# Task requirements
Retype each line below precisely.

───── Data below

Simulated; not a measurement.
{"series": "a molecule that passivates one dangling bond and frees an H atom (at H116, a dangling bond on Si, backed by two Ge and one Si) in a stack of HfO₂/SiO₂ on Si₀.₇₅Ge₀.₂₅(001), by the molecule", "what_changes": "the molecule", "about": "These values are gathered from the members' own records, and the series may have further members that aren't given here. A pair of members is compared in the methods that have both. The methods disagree on it if two put it in opposite orders, each by more than any stated margin, and it's otherwise too close to tell if one is within that margin. Signs are counted likewise. A percentage is null where the mean size is within the margin. Agreement between methods doesn't show that they're right.", "quantities": [{"quantity": "the barrier from the start, in eV", "methods_and_checks": ["Plane-wave PAW DFT, with waves that fade out about a cutoff of 510 eV and end at 561, the one k-point (¼, ¼, ¼) and 0.01 eV of Gaussian smearing. A learned potential proposed each route, and r²SCAN and HSE06 each relaxed its ends and its elastic band. The other hybrids are single points on HSE06's path, and the other functionals on r²SCAN's. Each member has its own lowest route, so the partner atoms can differ, as well as what the series changes. A route has a start and an end. Each is this route's own local minimum, with the reactants or the products side by side, and their lowest form can lie well under it. A site alone was relaxed once from the clean stack's structure, with no search for lower forms. A separate search found a neutral form over 0.1 eV lower in HSE06 for 36 of 135 vacancies and 2 of 177 dangling bonds, by 0.55 eV on average (43% of the top's height over the separated parts) and up to 1.8. Against 10 measured activation energies of H₂'s reaction with dangling bonds and of the H's loss, with zero-point terms, HSE06 was 0.35 eV off on average (16% of their size). That missed our marks, but beat predicting no change between like cases. The others' mean misses were: HISS 0.36 eV (17%), r²SCAN 0.39 eV (18%). At the Si and Ge of a channel, its barriers counted from H₂ in the gas were on average 0.33 eV too low (21%), and its energies to free an H atom 0.48 eV too high (18%). Those are all in Si, SiGe, SiC or SiO₂, and no other material's, passivant's or step's energy was checked."], "members": [{"member": "HCl", "note": "This isn't the lowest route found. In r²SCAN another's top lies 0.46 eV lower, and in that one Si5–Si6 also breaks. In HSE06 and r²SCAN the H that is given off ends bonded to Si12, and not as a free atom.", "HSE06": 0.52, "HISS": 0.71, "LC-ωPBE": 0.99, "r²SCAN": 0.38, "r²SCAN+rVV10": 0.38, "RPBE": 0.31}, {"member": "HF", "note": "This isn't the lowest route found. In r²SCAN another's top lies 1.16 eV lower, and in that one Si5–Si6 also breaks. In HSE06 and r²SCAN the H that is given off ends bonded to Si11, and not as a free atom.", "HSE06": 1.71, "HISS": 1.86, "LC-ωPBE": 1.92, "r²SCAN": 1.58, "r²SCAN+rVV10": 1.56, "RPBE": 1.49}, {"member": "H₂", "note": "In HSE06 and r²SCAN the H that is given off ends bonded to Ge16, and not as a free atom. In HSE06 and r²SCAN the program warned that an end may lie above its minimum, which would make the barrier from it too low. In HSE06 the path passes a well of at least 0.55 eV, so it is more than one step, and only one of its tops was climbed. In HSE06 the path dips at least 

0.0142, 0.9833, 0.8921], ["Y", 0.1517, 0.5828, 0.5184], ["O", 0.1441, 0.119, 0.9764], ["O", 0.8083, 0.0859, 0.6313], ["O", 0.9009, 0.3925, 0.8649], ["O", 0.438, 0.2668, 0.9591], ["Y", 0.4585, 0.1378, 0.5873], ["Y", 0.0593, 0.4917, 0.8182], ["O", 0.554, 0.9348, 0.7133], ["O", 0.1246, 0.6301, 0.976], ["Y", 0.267, 0.2452, 0.8159]]}, "definitions": "The barrier for holes is the channel's valence edge less the insulator's, and that for electrons is the insulator's conduction edge less the channel's. By our own rule, the glass's valence edge passes over one filled level for every 20 anions, which in oxides usually puts it 0.2 to 0.7 eV under the highest, and with nitrogen can put it further. Its conduction edge passes over up to as many empty levels that are spread over fewer than ten atoms.", "run_times": ["r²SCAN and HSE06 on the channel's crystal in our DFT code (8 atoms): 44 s on 16 vCPUs (Intel Xeon).", "melt, quench and vibrations of the glass with PET-MAD, 6 runs (100 atoms): 1,628 to 1,835 s each on 4 vCPUs (AMD EPYC, Intel Xeon).", "r²SCAN relaxation of the glass in our DFT code, 6 runs (100 atoms): 88 to 340 s each on 16 vCPUs (AMD EPYC, Intel Xeon).", "levels of the glass in our DFT code, once with HSE06 and twice with dielectric-dependent PBE0, 6 runs (100 atoms): 212 to 380 s each on 16 vCPUs (AMD EPYC, Intel Xeon).", "melt and quench of the insulator on the channel with PET-MAD, 10 runs (229 atoms): 599 to 1,861 s each on 16 vCPUs (AMD EPYC, Intel Xeon).", "r²SCAN relaxation of the stack in our DFT code, 10 runs (229 atoms): 166 to 407 s each on 16 vCPUs (AMD EPYC, Intel Xeon)."]}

──────────

# Answer to the problem
Simulated; not a measurement.
{"series": "a molecule that passivates one dangling bond and frees an H atom (at H116, a dangling bond on Si, backed by two Ge and one Si) in a stack of HfO₂/SiO₂ on Si₀.₇₅Ge₀.₂₅(001), by the molecule", "what_changes": "the molecule", "about": "These values are gathered from the members' own records, and the series may have further members that aren't given here. A pair of members is compared in the methods that have both. The methods disagree on it if two put it in opposite orders, each by more than any stated margin, and it's otherwise too close to tell if one is within that margin. Signs are counted likewise. A percentage is null where the mean size is within the margin. Agreement between methods doesn't show that they're right.", "quantities": [{"quantity": "the barrier from the start, in eV", "methods_and_checks": ["Plane-wave PAW DFT, with waves that fade out about a cutoff of 510 eV and end at 561, the one k-point (¼, ¼, ¼) and 0.01 eV of Gaussian smearing. A learned potential proposed each route, and r²SCAN and HSE06 each relaxed its ends and its elastic band. The other hybrids are single points on HSE06's path, and the other functionals on r²SCAN's. Each member has its own lowest route, so the partner atoms can differ, as well as what the series changes. A route has a start and an end. Each is this route's own local minimum, with the reactants or the products side by side, and their lowest form can lie well under it. A site alone was relaxed once from the clean stack's structure, with no search for lower forms. A separate search found a neutral form over 0.1 eV lower in HSE06 for 36 of 135 vacancies and 2 of 177 dangling bonds, by 0.55 eV on average (43% of the top's height over the separated parts) and up to 1.8. Against 10 measured activation energies of H₂'s reaction with dangling bonds and of the H's loss, with zero-point terms, HSE06 was 0.35 eV off on average (16% of their size). That missed our marks, but beat predicting no change between like cases. The others' mean misses were: HISS 0.36 eV (17%), r²SCAN 0.39 eV (18%). At the Si and Ge of a channel, its barriers counted from H₂ in the gas were on average 0.33 eV too low (21%), and its energies to free an H atom 0.48 eV too high (18%). Those are all in Si, SiGe, SiC or SiO₂, and no other material's, passivant's or step's energy was checked."], "members": [{"member": "HCl", "note": "This isn't the lowest route found. In r²SCAN another's top lies 0.46 eV lower, and in that one Si5–Si6 also breaks. In HSE06 and r²SCAN the H that is given off ends bonded to Si12, and not as a free atom.", "HSE06": 0.52, "HISS": 0.71, "LC-ωPBE": 0.99, "r²SCAN": 0.38, "r²SCAN+rVV10": 0.38, "RPBE": 0.31}, {"member": "HF", "note": "This isn't the lowest route found. In r²SCAN another's top lies 1.16 eV lower, and in that one Si5–Si6 also breaks. In HSE06 and r²SCAN the H that is given off ends bonded to Si11, and not as a free atom.", "HSE06": 1.71, "HISS": 1.86, "LC-ωPBE": 1.92, "r²SCAN": 1.58, "r²SCAN+rVV10": 1.56, "RPBE": 1.49}, {"member": "H₂", "note": "In HSE06 and r²SCAN the H that is given off ends bonded to Ge16, and not as a free atom. In HSE06 and r²SCAN the program warned that an end may lie above its minimum, which would make the barrier from it too low. In HSE06 the path passes a well of at least 0.55 eV, so it is more than one step, and only one of its tops was climbed. In HSE06 the path dips at least 

0.0142, 0.9833, 0.8921], ["Y", 0.1517, 0.5828, 0.5184], ["O", 0.1441, 0.119, 0.9764], ["O", 0.8083, 0.0859, 0.6313], ["O", 0.9009, 0.3925, 0.8649], ["O", 0.438, 0.2668, 0.9591], ["Y", 0.4585, 0.1378, 0.5873], ["Y", 0.0593, 0.4917, 0.8182], ["O", 0.554, 0.9348, 0.7133], ["O", 0.1246, 0.6301, 0.976], ["Y", 0.267, 0.2452, 0.8159]]}, "definitions": "The barrier for holes is the channel's valence edge less the insulator's, and that for electrons is the insulator's conduction edge less the channel's. By our own rule, the glass's valence edge passes over one filled level for every 20 anions, which in oxides usually puts it 0.2 to 0.7 eV under the highest, and with nitrogen can put it further. Its conduction edge passes over up to as many empty levels that are spread over fewer than ten atoms.", "run_times": ["r²SCAN and HSE06 on the channel's crystal in our DFT code (8 atoms): 44 s on 16 vCPUs (Intel Xeon).", "melt, quench and vibrations of the glass with PET-MAD, 6 runs (100 atoms): 1,628 to 1,835 s each on 4 vCPUs (AMD EPYC, Intel Xeon).", "r²SCAN relaxation of the glass in our DFT code, 6 runs (100 atoms): 88 to 340 s each on 16 vCPUs (AMD EPYC, Intel Xeon).", "levels of the glass in our DFT code, once with HSE06 and twice with dielectric-dependent PBE0, 6 runs (100 atoms): 212 to 380 s each on 16 vCPUs (AMD EPYC, Intel Xeon).", "melt and quench of the insulator on the channel with PET-MAD, 10 runs (229 atoms): 599 to 1,861 s each on 16 vCPUs (AMD EPYC, Intel Xeon).", "r²SCAN relaxation of the stack in our DFT code, 10 runs (229 atoms): 166 to 407 s each on 16 vCPUs (AMD EPYC, Intel Xeon)."]}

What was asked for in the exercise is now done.